In a recent comment to my posting on NetPromoter vs. Satisfaction (which is a topic that often evolves into almost a religious debate), someone mentioned generational differences in how consumers interact (younger consumers are more likely to “recommend” than are older consumers). A lot of my research deals with consumer behavior — looking at topics like this — so I thought it might be good to include some elements of my research in that area on this blog. Rather than dealing with the “recommend” topic (we’ll let that discussion continue in the comments), I’ll dig into some of the differences in “Enjoyability.”
In a Forrester report called “Gen X Males Crave More Enjoyment” I analyzed survey responses from more than 5,000 consumers — examining how they enjoy doing business with 14 different types of companies. There’s a lot of data in that report, but let me highlight a few key findings:
- Male Gen Xers want a lot more enjoyment. When it comes to every category of business except airlines, Gen X males were at or near the top in their willingness to switch providers for a more enjoyable experience.
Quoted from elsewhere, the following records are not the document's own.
SiCl4 adsorbate on a clean amorphous InGaZnO4 substrate, coverage 0.86 per nm², reacted: split into SiCl3 (on O and Zn) and Cl (on Ga), 1 Si-Cl bond opened by ωB97M-V//r2SCAN+rVV10 (remark: not checked against measurements; one small patch, and a learned potential made the glass; other products may be lower) → reactive adsorption energy from the gas (negative if exothermic) -3.19 eV
AlIr (Pm-3m, #221), substrate-free layer, 0.42 nm thick, parallel to the (110) plane, 2 ML thick by RPBE on rescaled r2SCAN geometries → N(EF) 0.692 states/(eV atom)
one Ag atom on free-standing graphene with a divacancy whose 4 rim atoms are alternately substituted by N and O by rev-vdW-DF2 on r2SCAN+rVV10 geometries (remark: not checked against measurements) → penetration barrier through the sheet from the landing site 1.24 eV
Hf2Si2O5N2 in the amorphous state, reaction Hf-N + H2O → Hf-OH + H-N of one molecule with one Hf-N bond, at one 2.08 Å bond picked for a low transition state and for a low product, with the attacked Hf bonded to 3 N and 2 O, and the leaving N to 1 Si and 2 Hf at angles of 97° and 117° to the bond by r2SCAN on r2SCAN+rVV10 geometries (remark: barely checked against measurements; a learned potential made the glass; other bonds change too; probably about 0.2 eV too low, to judge by coupled cluster on molecules; the search is unsure in glasses with a metal; includes the molecule's move from another atom, where it may react more easily; the attacked bond doesn't fully break) → barrier height from the molecule's lowest-energy configuration adjacent to the bond 0.15 eV
Al (Fm-3m, #225), H bound to a monovacancy, exposed to H2 gas at 1 bar, equilibrium vacancy population, compound formation suppressed by PBEsol on rescaled r2SCAN geometries (remark: not checked against measurements) → base-10 logarithm of the solid solubility of hydrogen at 100 °C in atoms per matrix atom -16.1, base-10 logarithm of the solid solubility of hydrogen at 400 °C in atoms per matrix atom -10.0, base-10 logarithm of the solid solubility of hydrogen at 800 °C in atoms per matrix atom -7.2
planar-constrained hexagonal h-Al0.67Sc0.33N with 16.7% of the cations replaced by B, epitaxial constraint: wurtzite-phase (0001), biaxial strain -1%, single quasirandom configuration, Al24Sc16B8N48 by HSE06 on r2SCAN+rVV10 geometries (remark: not checked against measurements) → valence band offset (this phase's VBM minus the wurtzite film's, aligned on the anions) 0.51 eV, energy of the lowest unoccupied state measured from the wurtzite film's, with the anions as the common reference -0.20 eV
amorphous InGaZnO_x (In/Ga/Zn molar ratio 2/2/1), O atom (bonded to 2 In and 1 Ga at 1.86 to 2.27 Å), quenched sample no. 6, free of defects by r2SCAN with semicore states (remark: such values missed their lab check; a learned potential made the glass) → nuclear quadrupole coupling constant C_Q of ¹⁷O 5.06 MHz
amorphous InGaZnO_x (In/Ga/Zn molar ratio 2/1/1), O atom (bonded to 2 In and 1 Ga; 3.18 Å from the defect) at an O vacancy holding one H (charge -1; as H on metal; the missing O was bonded to 1 In, 1 Ga and 1 Zn; nearest metals In at 2.2 Å, In at 2.6 Å, Ga at 3.3 Å, Zn at 3.6 Å and Ga at 3.8 Å) by DFT (r2SCAN) (remark: not checked against measurements; a learned potential made the glass; it may ionize in a larger cell; metals trap two of the electrons, and in HSE06 such forms are almost never as stable as charge +1; includes a lasting rearrangement of the glass; without the cell's charged background, about 0.2 eV higher per unit of positive charge; with the core hole its sign may differ) → initial-state oxygen 1s core-electron binding energy minus its mean value in the film without defects -0.34 eV, initial-state O 1s core-level shift (CLS) from the same atom's binding energy in the pristine structure -0.10 eV
diamond cubic Si (Fd-3m, #227), complex of a substitutional Al impurity and a substitutional Bi impurity, charge 0, atom: Al with 3 Si at 2.39 Å and 1 Bi at 2.66 Å, part of the defect by PBEsol ΔSCF on r2SCAN geometries (remark: such values missed their lab check, which had only other elements; one k-point can split like atoms by about 0.3 eV) → Al 2p BE shift referenced to the aluminum-on-silicon defect with charge -1 0.63 eV
amorphous InGaO_x (In/Ga = 1/2), O atom (bonded to 1 In and 2 Ga; 3.08 Å from the defect) at an O vacancy holding one H (charge -1; as H on metal; the missing O was bonded to 2 In and 2 Ga; nearest metals Ga at 1.9 Å, Ga at 2.4 Å, In at 2.5 Å, In at 2.6 Å and In at 2.7 Å) by DFT (r2SCAN) (remark: not checked against measurements; a learned potential made the glass; metals trap two of the electrons, and in HSE06 such forms are almost never as stable as charge +1; without the cell's charged background, about 0.2 eV higher per unit of positive charge; with the core hole its sign may differ) → initial-state oxygen 1s core-electron binding energy minus its mean value in the film without defects 0.02 eV, initial-state O 1s core-level shift (CLS) from the same atom's binding energy in the pristine structure 0.05 eV
amorphous SiO2 with 4.1 OH/nm², reaction O-H* + MoCl5 → O-MoCl4* + HCl at a full inhibitor layer of methanesulfonic acid (bound by MeSO3H + OH* → CH3SO3* + H2O; 3.4 per nm²), 1.45 nm² supercell by optB88-vdW//r2SCAN+rVV10 (remark: not checked against measurements; one patch of a glass that a learned potential made; the slab has a lower form) → E(adsorbed products) − E(separated reactants) 1.42 eV, reaction energy from the separated reactants to the separated products 1.02 eV
4H-SiC (P6_3mc, #186), complex of an Al atom occupying a Si lattice site and a vacant C site, 4H polytype, C(h) and Si(k) sites, q = 0, S = 1/2, symmetry ~Cs by r2SCAN on HSE06 geometries → N↑ − N↓ summed over all Al atoms 0.02 electrons, N↑ − N↓ summed over all C atoms 0.25 electrons, N↑ − N↓ summed over all Si atoms 0.73 electrons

- Seniors aren’t looking for more enjoyment. Female Seniors was one of the groups least likely to leave its current provider for a better experience – except when it came to the group’s dealings with general department stores. Male Seniors felt the same disinterest in moving business away from six of the different types of companies.
- Female Gen Yers have more enjoyment than their male peers. Young consumers are split down gender lines when it comes to enjoyability. Gen Y males give some of the lowest marks to seven firms while Gen Y females give some of the highest marks to four of the firms.
There are significant differences in both generations and genders (we sometimes refer to this analysis as a look at “genderations” — a shout out to Eric Dolan, a researcher at Forrester, for creating that term). So your strategy had better be clear on what you want to accomplish with each of these genderations.